#### Exercise instructions
Your reply should hold only the lines from the records below where "spin" occurs.

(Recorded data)
Computed values

* ScHf$_2$Zr$_3$N$_6$ [#12]: DFT-r2SCAN formation energy -2.00 eV atom⁻¹
* Zr$_5$Te$_2$S$_2$ [#12]: SCAN+rVV10 (remark: doubtful: it includes the strain energy of another functional's geometry) formation energy -1.23 eV atom⁻¹
* Fr4Mg2Se3S [Cm]: DFT-HSE06 formation energy -1.32 eV atom⁻¹
* MgZn$_3$Se$_2$Te$_2$ [#35]: PET-OMat-S (machine-learned potential) formation energy -0.68 eV atom⁻¹
* Sc2InAlN4 [P4/mmm]: DFT-PBEsol formation energy -1.20 eV atom⁻¹
* Co$_6$Ga$_5$Al [#65]: DFT-r2SCAN formation energy -0.24 eV atom⁻¹
* Sr$_8$Te$_3$SeH$_8$ [#12]: DFT-HSE06 formation energy -1.15 eV atom⁻¹
* Zr$_4$Si$_5$Ge$_3$ [#8]: r2SCAN+SOC formation energy -0.64 eV atom⁻¹
* B-type Y$_2$O$_3$: DFT-r2SCAN formation energy -3.85 eV atom⁻¹ [lab value: Y2O3 (Ia-3): formation enthalpy -1906.7 kJ/mol]
* MnCuGa [#187]: DFT-r2SCAN (remark: doubtful: it includes the strain energy of another functional's geometry) formation energy -0.15 eV atom⁻¹
* FeRh$_2$Ge [#139]: DFT-PBEsol formation energy -0.33 eV atom⁻¹
* CoNi$_3$Cu$_2$ [#164]: DFT-HSE06 (remark: doubtful: it includes the strain energy of another functional's geometry) formation energy 0.01 eV atom⁻¹
* Co$_3$Ni$_2$ [#166]: N12 (remark: doubtful: it includes the strain energy of another functional's geometry) formation energy 0.01 eV atom⁻¹
* CrRu$_2$ [#12]: DFT-r2SCAN formation energy 0.15 eV atom⁻¹
* chalcopyrite CdSiAs$_2$: r2SCAN+D4 (remark: doubtful: it includes the strain energy of another functional's geometry) formation energy -0.19 eV atom⁻¹ [lab value: formation enthalpy -74.5 kJ/mol]
* GaAl$_3$PSb$_3$ [#160]: PET-OMat-S (machine-learned potential) formation energy -0.17 eV atom⁻¹
* AuBiTe3 [Cmc21]: DFT-r2SCAN formation energy -0.08 eV atom⁻¹
* BaIrO$_3$ [#15]: SOGGA (remark: doubtful: it includes the strain energy of another functional's geometry) formation energy -1.64 eV atom⁻¹
* La$_3$PdSn$_3$Ge$_2$ [#189]: DFT-r2SCAN formation energy -0.80 eV atom⁻¹
* BaSr$_3$Zr$_2$S$_4$Te$_4$ [#38]: DFT-HSE06 formation energy -1.84 eV atom⁻¹
* Pd$_6$Ag$_5$Bi [#65]: PET-OMat-S (machine-learned potential) formation energy -0.12 eV atom⁻¹
* WReS$_4$ [#2], two-dimensional crystal, 1 layer: TM (remark: doubtful: it includes the strain energy of another functional's geometry) formation energy -0.63 eV atom⁻¹
* Ga6Al2P4Sb3As [Cm]: PET-OMat-S (machine-learned potential) formation energy -0.29 eV atom⁻¹
* AuBa2N2 [C2/c, monoclinic]: r2SCAN+D4 formation energy -0.71 eV atom⁻¹
* Pd$_4$P [#88]: r2SCAN+SOC (remark: doubtful: it includes the strain energy of another functional's geometry) formation energy -0.41 eV atom⁻¹
* VCrGe2O8 [Imm2]: TM (remark: doubtful: it includes the strain energy of another functional's geometry) formation energy -1.99 eV atom⁻¹
* Ag2Cu3 [I4/mmm]: DFT-r2SCAN formation energy 0.07 eV atom⁻¹
* Cs2Pb2I3Br3 [Pmc21]: DFT-HSE06 formation energy -1.33 eV atom⁻¹
* ScSiSe$_3$ [#148]: MACE-MPA-0+D3(BJ) (machine-learned potential) formation energy -1.11 eV atom⁻¹
* In$_6$Al$_3$GaP$_4$As$_6$ [#6]: DFT-PBEsol formation energy -0.26 eV atom⁻¹
* TaW2Sn [Ama2]: r2SCAN-L formation energy 0.19 eV atom⁻¹
* Sr$_2$Ca$_2$Mg [#139]: DFT-HSE06 (remark: doubtful: it includes the strain energy of another functional's geometry) formation energy -0.01 eV atom⁻¹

First-principles data

KLa<sub>2</sub>CuS<sub>4</sub> (space group Cmcm) by r2SCAN -> theoretical band gap E<sub>g</sub> 1.33 eV
Ruddlesden-Popper Sr2SnO4 (space group I4/mmm) by HSE06 -> theoretical band gap E<sub>g</sub> 4.60 eV [measured: Sr2SnO4 (Cmce): optical gap = 4.6 eV (roughly, at an unstated temperature, by optical absorption)]
Li<sub>2</sub>CaSiO<sub>4</sub> (space group Cm) by HSE06 -> theoretical band gap E<sub>g</sub> 6.95 eV
Zn<sub>2</sub>SbI (space group P-4m2) by DD-r2SCANH with spin-orbit coupling -> theoretical band gap E<sub>g</sub> 2.08 eV
Ac<sub>2</sub>Ge<sub>3</sub>O<sub>9</sub> (space group I23) by GW (G0W0 from r2SCAN) -> theoretical band gap E<sub>g</sub> 3.79 eV
CsGeAs<sub>3</sub>O<sub>6</sub> (space group R3) by G0W0 with spin-orbit coupling -> theoretical band gap E<sub>g</sub> 5.50 eV
Li<sub>4</sub>HgP<sub>2</sub> (space group R-3m) by an optimally tuned hybrid with spin-orbit coupling -> theoretical band gap E<sub>g</sub> 1.42 eV
CaCrN<sub>2</sub> (space group I-42d) by HSE06 -> theoretical band gap E<sub>g</sub> 0.27 eV
SbSeI (space group Pmn2<sub>1</sub>) by optB86b-vdW -> theoretical band gap E<sub>g</sub> 0.29 eV [measured: SbSeI (Pnma): optical gap = 1.66 eV (single crystal, 300 K, optical transmission)]
Th<sub>3</sub>GeC (space group Pm-3m) by r2SCAN -> theoretical band gap E<sub>g</sub> 0.00 eV
Na<sub>2</sub>CoInH<sub>6</sub> (space group Fm-3m) by HSE06 -> theoretical band gap E<sub>g</sub> 0.56 eV
AgPt2Se3 (space group P-3m1) by HSE06 -> theoretical band gap E<sub>g</sub> 0.56 eV
AuBTe<sub>2</sub> (space group Ibam) by r2SCAN+D4 -> theoretical band gap E<sub>g</sub> 0.00 eV
LiSr<sub>2</sub>NF<sub>2</sub> (space group Immm) by HSE06 -> theoretical band gap E<sub>g</sub> 2.01 eV
K<sub>2</sub>BaW<sub>2</sub>O<sub>8</sub> (space group R-3m) by r2SCAN -> theoretical band gap E<sub>g</sub> 5.55 eV
HfS<sub>2</sub> (space group Fd-3m) by r2SCAN -> theoretical band gap E<sub>g</sub> 0.95 eV [measured: HfS2 (P-3m1): band gap = 2.02 eV (300 K, transmittance and thermoreflectance)]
ordered In₀.₂₅Ga₀.₂₅Al₀.₅N (#156), +2% biaxial (112̄0) strain at constant perpendicular cell length | SevenNet-0 (machine-learned potential) | energy relative to the unstrained cell: 12.21 meV/atom | mean in-plane stress, positive in tension: 7.696 GPa
Cu1 I1, freestanding sheet | DFT-HSE06 | ionization potential: 5.50 eV
Ca2SrIrO6 (Fm-3m) | MACE-MPA-0 (machine-learned potential) (remark: without LO-TO splitting) | highest zone-center phonon frequency: 809 cm⁻¹
Se (P3121), +2.4% shear strain between [0001] and [11-20] | PBE+D3(BJ) | energy relative to the unstrained cell: 1.686 meV/atom | shear stress: 0.904 GPa
Ge2 Ni7 Pt1 Si6 (#6) | MACE-MPA-0 (machine-learned potential) | volume: 12.9 Å³ per atom
Ta3 W4 (#12) | DFT-PBEsol | density: 18.50 g/cm³ | mean distance to the nearest neighbour: 2.756 Å | lattice constant a: 9.584 Å | lattice constant b: 4.532 Å | lattice constant c: 5.310 Å | β of the conventional cell: 95.91 °
Al1 In6 N7 (#119) | PET-OMAD-S (machine-learned potential) | volume: 14.7 Å³ per atom
A15 Nb₃Pt, P = 8 GPa | DFT-PBE (remark: without LO-TO splitting) | highest zone-center phonon frequency: 281 cm⁻¹
Nb5 P6 (#193), (0001) in-plane biaxial strain of +1.5% | DFT-PBEsol | density of states within about 0.4 eV of the Fermi level: 0.460 states/eV per atom | energy relative to the unstrained cell: 5.136 meV/atom | mean in-plane stress, positive in tension: 3.360 GPa
omega-phase Ti | rev-vdW-DF2 | volume: 16.8 Å³ per atom [experiment: Ti (P63/mmc): volume 17.66 Å³/atom (diffraction)]
half-Heusler LiZnP | DFT-PBE | mean electron effective mass: 0.32 electron masses
ordered MoSe₁.₅Te₀.₅ (#156), ordered P3m1 structure with 6% unlike-atom pairs | HSE06@PBE | calculated band gap: 1.00 eV [experiment: MoSe1.5Te0.5 (alloy, P63/mmc): optical gap 1.42 eV (1 layer, photoluminescence peak)]
rock-salt HfN (#225) | r2SCAN+rVV10 | volume: 11.4 Å³ per atom [experiment: volume 11.53 Å³/atom (diffraction)]
Co1 I2 (#123) | DFT (LDA) (remark: not the ground state) | net magnetic moment: 0.75 μB per atom
hexagonal diamond Si (#194), (0001) in-plane biaxial strain of +3.6% | DFT (LDA) | lowest optical phonon at the zone centre (negative if imaginary): 94.06 cm⁻¹
Hf1 O6 Zr2 (#5), ε_[100] = +2.4%, uniaxial | DFT-PBE | volume: 25.5 Å³ per atom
DFT results

formula  symmetry  case  method  result
V7Ru5 intermetallic  Cmmm, No. 65  (010) facet, 18.9 Å thick film  PET-MAD-S 1.6 (machine-learned potential)  surface energy 2.49 J/m²
lutetium zirconium oxide Lu2Zr2O7  C2/m, No. 12  (110) facet, 10.9 Å thick film  HISS  electron affinity 2.42 eV
PtAg3Zn4 intermetallic  -  (110) surface slab, ≈8 Å thick, Ag → Cu substitution at the outermost Ag sites  DFT-HSE06  computed band gap 0.00 eV
G-phase Ti6Co7Al16  -  Fe(Co) center (site 1 of 2), 1 of 7 replaced  DFT-PBEsol  lattice constant a 11.67 Å; mean distance from the doped site to its 8 nearest neighbours 2.395 Å; change in volume per atom 0.120 %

#### Task response
Zn<sub>2</sub>SbI (space group P-4m2) by DD-r2SCANH with spin-orbit coupling -> theoretical band gap E<sub>g</sub> 2.08 eV
CsGeAs<sub>3</sub>O<sub>6</sub> (space group R3) by G0W0 with spin-orbit coupling -> theoretical band gap E<sub>g</sub> 5.50 eV
Li<sub>4</sub>HgP<sub>2</sub> (space group R-3m) by an optimally tuned hybrid with spin-orbit coupling -> theoretical band gap E<sub>g</sub> 1.42 eV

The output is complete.